» Task prompt: Without omitting anything, retype the data that follows.

» Recorded information:
________________________________________
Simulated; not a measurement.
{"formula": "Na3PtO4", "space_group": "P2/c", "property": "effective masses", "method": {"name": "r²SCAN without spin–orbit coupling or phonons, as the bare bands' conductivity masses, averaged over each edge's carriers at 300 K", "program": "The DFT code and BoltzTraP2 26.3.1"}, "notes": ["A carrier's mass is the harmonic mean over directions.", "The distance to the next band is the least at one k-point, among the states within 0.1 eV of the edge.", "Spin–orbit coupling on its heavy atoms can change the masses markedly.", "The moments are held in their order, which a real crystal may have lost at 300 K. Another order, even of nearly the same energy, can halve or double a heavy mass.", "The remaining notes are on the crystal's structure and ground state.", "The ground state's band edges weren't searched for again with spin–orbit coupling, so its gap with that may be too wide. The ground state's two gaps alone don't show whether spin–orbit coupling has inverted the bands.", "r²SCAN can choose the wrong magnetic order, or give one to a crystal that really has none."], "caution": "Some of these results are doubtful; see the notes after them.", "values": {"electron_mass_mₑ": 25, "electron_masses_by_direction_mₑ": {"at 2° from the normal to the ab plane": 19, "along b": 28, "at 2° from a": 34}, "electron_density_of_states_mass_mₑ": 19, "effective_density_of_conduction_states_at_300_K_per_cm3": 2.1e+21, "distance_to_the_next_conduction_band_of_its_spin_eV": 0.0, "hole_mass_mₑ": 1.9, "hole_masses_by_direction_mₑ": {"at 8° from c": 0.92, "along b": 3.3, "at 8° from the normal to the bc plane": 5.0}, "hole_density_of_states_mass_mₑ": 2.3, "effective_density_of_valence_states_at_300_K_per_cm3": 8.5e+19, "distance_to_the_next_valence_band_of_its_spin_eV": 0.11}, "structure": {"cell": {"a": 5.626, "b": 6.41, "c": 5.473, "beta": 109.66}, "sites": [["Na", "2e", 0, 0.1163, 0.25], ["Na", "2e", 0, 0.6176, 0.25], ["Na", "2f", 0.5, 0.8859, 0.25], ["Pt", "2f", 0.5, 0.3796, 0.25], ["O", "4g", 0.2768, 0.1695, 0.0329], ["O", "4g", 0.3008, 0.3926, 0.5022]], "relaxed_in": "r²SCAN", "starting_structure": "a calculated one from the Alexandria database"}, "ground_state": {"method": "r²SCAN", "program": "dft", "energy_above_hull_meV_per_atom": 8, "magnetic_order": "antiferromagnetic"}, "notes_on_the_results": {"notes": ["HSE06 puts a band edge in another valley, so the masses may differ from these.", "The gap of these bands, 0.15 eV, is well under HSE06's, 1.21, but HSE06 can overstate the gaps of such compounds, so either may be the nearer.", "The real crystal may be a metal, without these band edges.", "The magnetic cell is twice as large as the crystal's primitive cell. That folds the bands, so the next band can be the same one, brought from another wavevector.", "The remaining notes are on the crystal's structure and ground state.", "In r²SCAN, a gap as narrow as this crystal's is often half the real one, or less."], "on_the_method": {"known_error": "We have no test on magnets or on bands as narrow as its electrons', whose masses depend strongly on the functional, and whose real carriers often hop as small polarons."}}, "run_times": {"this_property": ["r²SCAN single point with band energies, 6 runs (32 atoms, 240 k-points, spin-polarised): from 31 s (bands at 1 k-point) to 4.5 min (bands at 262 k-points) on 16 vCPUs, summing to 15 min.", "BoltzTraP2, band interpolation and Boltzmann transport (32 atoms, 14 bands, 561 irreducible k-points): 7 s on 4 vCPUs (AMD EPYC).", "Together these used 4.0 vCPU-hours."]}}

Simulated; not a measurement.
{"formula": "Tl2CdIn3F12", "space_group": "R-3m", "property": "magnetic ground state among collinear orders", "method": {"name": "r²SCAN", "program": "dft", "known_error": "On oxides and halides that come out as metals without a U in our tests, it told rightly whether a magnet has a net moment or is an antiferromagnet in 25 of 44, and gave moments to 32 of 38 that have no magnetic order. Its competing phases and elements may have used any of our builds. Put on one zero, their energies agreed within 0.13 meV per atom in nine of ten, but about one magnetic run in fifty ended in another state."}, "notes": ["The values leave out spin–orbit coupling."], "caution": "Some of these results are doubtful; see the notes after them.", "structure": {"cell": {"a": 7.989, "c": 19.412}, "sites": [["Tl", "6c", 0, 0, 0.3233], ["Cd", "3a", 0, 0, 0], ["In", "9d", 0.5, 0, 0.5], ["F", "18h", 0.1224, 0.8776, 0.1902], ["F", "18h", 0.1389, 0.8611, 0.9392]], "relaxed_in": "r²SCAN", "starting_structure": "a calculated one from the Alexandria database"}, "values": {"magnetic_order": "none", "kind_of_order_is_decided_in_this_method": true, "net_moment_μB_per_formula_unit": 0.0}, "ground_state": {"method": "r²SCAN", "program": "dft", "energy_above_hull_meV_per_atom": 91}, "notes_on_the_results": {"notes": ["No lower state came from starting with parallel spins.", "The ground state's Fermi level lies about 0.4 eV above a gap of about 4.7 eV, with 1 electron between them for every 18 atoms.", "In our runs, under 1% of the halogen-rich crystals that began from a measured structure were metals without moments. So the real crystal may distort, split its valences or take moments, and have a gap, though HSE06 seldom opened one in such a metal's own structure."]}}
________________________________________
» Exercise answer:
Simulated; not a measurement.
{"formula": "Na3PtO4", "space_group": "P2/c", "property": "effective masses", "method": {"name": "r²SCAN without spin–orbit coupling or phonons, as the bare bands' conductivity masses, averaged over each edge's carriers at 300 K", "program": "The DFT code and BoltzTraP2 26.3.1"}, "notes": ["A carrier's mass is the harmonic mean over directions.", "The distance to the next band is the least at one k-point, among the states within 0.1 eV of the edge.", "Spin–orbit coupling on its heavy atoms can change the masses markedly.", "The moments are held in their order, which a real crystal may have lost at 300 K. Another order, even of nearly the same energy, can halve or double a heavy mass.", "The remaining notes are on the crystal's structure and ground state.", "The ground state's band edges weren't searched for again with spin–orbit coupling, so its gap with that may be too wide. The ground state's two gaps alone don't show whether spin–orbit coupling has inverted the bands.", "r²SCAN can choose the wrong magnetic order, or give one to a crystal that really has none."], "caution": "Some of these results are doubtful; see the notes after them.", "values": {"electron_mass_mₑ": 25, "electron_masses_by_direction_mₑ": {"at 2° from the normal to the ab plane": 19, "along b": 28, "at 2° from a": 34}, "electron_density_of_states_mass_mₑ": 19, "effective_density_of_conduction_states_at_300_K_per_cm3": 2.1e+21, "distance_to_the_next_conduction_band_of_its_spin_eV": 0.0, "hole_mass_mₑ": 1.9, "hole_masses_by_direction_mₑ": {"at 8° from c": 0.92, "along b": 3.3, "at 8° from the normal to the bc plane": 5.0}, "hole_density_of_states_mass_mₑ": 2.3, "effective_density_of_valence_states_at_300_K_per_cm3": 8.5e+19, "distance_to_the_next_valence_band_of_its_spin_eV": 0.11}, "structure": {"cell": {"a": 5.626, "b": 6.41, "c": 5.473, "beta": 109.66}, "sites": [["Na", "2e", 0, 0.1163, 0.25], ["Na", "2e", 0, 0.6176, 0.25], ["Na", "2f", 0.5, 0.8859, 0.25], ["Pt", "2f", 0.5, 0.3796, 0.25], ["O", "4g", 0.2768, 0.1695, 0.0329], ["O", "4g", 0.3008, 0.3926, 0.5022]], "relaxed_in": "r²SCAN", "starting_structure": "a calculated one from the Alexandria database"}, "ground_state": {"method": "r²SCAN", "program": "dft", "energy_above_hull_meV_per_atom": 8, "magnetic_order": "antiferromagnetic"}, "notes_on_the_results": {"notes": ["HSE06 puts a band edge in another valley, so the masses may differ from these.", "The gap of these bands, 0.15 eV, is well under HSE06's, 1.21, but HSE06 can overstate the gaps of such compounds, so either may be the nearer.", "The real crystal may be a metal, without these band edges.", "The magnetic cell is twice as large as the crystal's primitive cell. That folds the bands, so the next band can be the same one, brought from another wavevector.", "The remaining notes are on the crystal's structure and ground state.", "In r²SCAN, a gap as narrow as this crystal's is often half the real one, or less."], "on_the_method": {"known_error": "We have no test on magnets or on bands as narrow as its electrons', whose masses depend strongly on the functional, and whose real carriers often hop as small polarons."}}, "run_times": {"this_property": ["r²SCAN single point with band energies, 6 runs (32 atoms, 240 k-points, spin-polarised): from 31 s (bands at 1 k-point) to 4.5 min (bands at 262 k-points) on 16 vCPUs, summing to 15 min.", "BoltzTraP2, band interpolation and Boltzmann transport (32 atoms, 14 bands, 561 irreducible k-points): 7 s on 4 vCPUs (AMD EPYC).", "Together these used 4.0 vCPU-hours."]}}

Simulated; not a measurement.
{"formula": "Tl2CdIn3F12", "space_group": "R-3m", "property": "magnetic ground state among collinear orders", "method": {"name": "r²SCAN", "program": "dft", "known_error": "On oxides and halides that come out as metals without a U in our tests, it told rightly whether a magnet has a net moment or is an antiferromagnet in 25 of 44, and gave moments to 32 of 38 that have no magnetic order. Its competing phases and elements may have used any of our builds. Put on one zero, their energies agreed within 0.13 meV per atom in nine of ten, but about one magnetic run in fifty ended in another state."}, "notes": ["The values leave out spin–orbit coupling."], "caution": "Some of these results are doubtful; see the notes after them.", "structure": {"cell": {"a": 7.989, "c": 19.412}, "sites": [["Tl", "6c", 0, 0, 0.3233], ["Cd", "3a", 0, 0, 0], ["In", "9d", 0.5, 0, 0.5], ["F", "18h", 0.1224, 0.8776, 0.1902], ["F", "18h", 0.1389, 0.8611, 0.9392]], "relaxed_in": "r²SCAN", "starting_structure": "a calculated one from the Alexandria database"}, "values": {"magnetic_order": "none", "kind_of_order_is_decided_in_this_method": true, "net_moment_μB_per_formula_unit": 0.0}, "ground_state": {"method": "r²SCAN", "program": "dft", "energy_above_hull_meV_per_atom": 91}, "notes_on_the_results": {"notes": ["No lower state came from starting with parallel spins.", "The ground state's Fermi level lies about 0.4 eV above a gap of about 4.7 eV, with 1 electron between them for every 18 atoms.", "In our runs, under 1% of the halogen-rich crystals that began from a measured structure were metals without moments. So the real crystal may distort, split its valences or take moments, and have a gap, though HSE06 seldom opened one in such a metal's own structure."]}}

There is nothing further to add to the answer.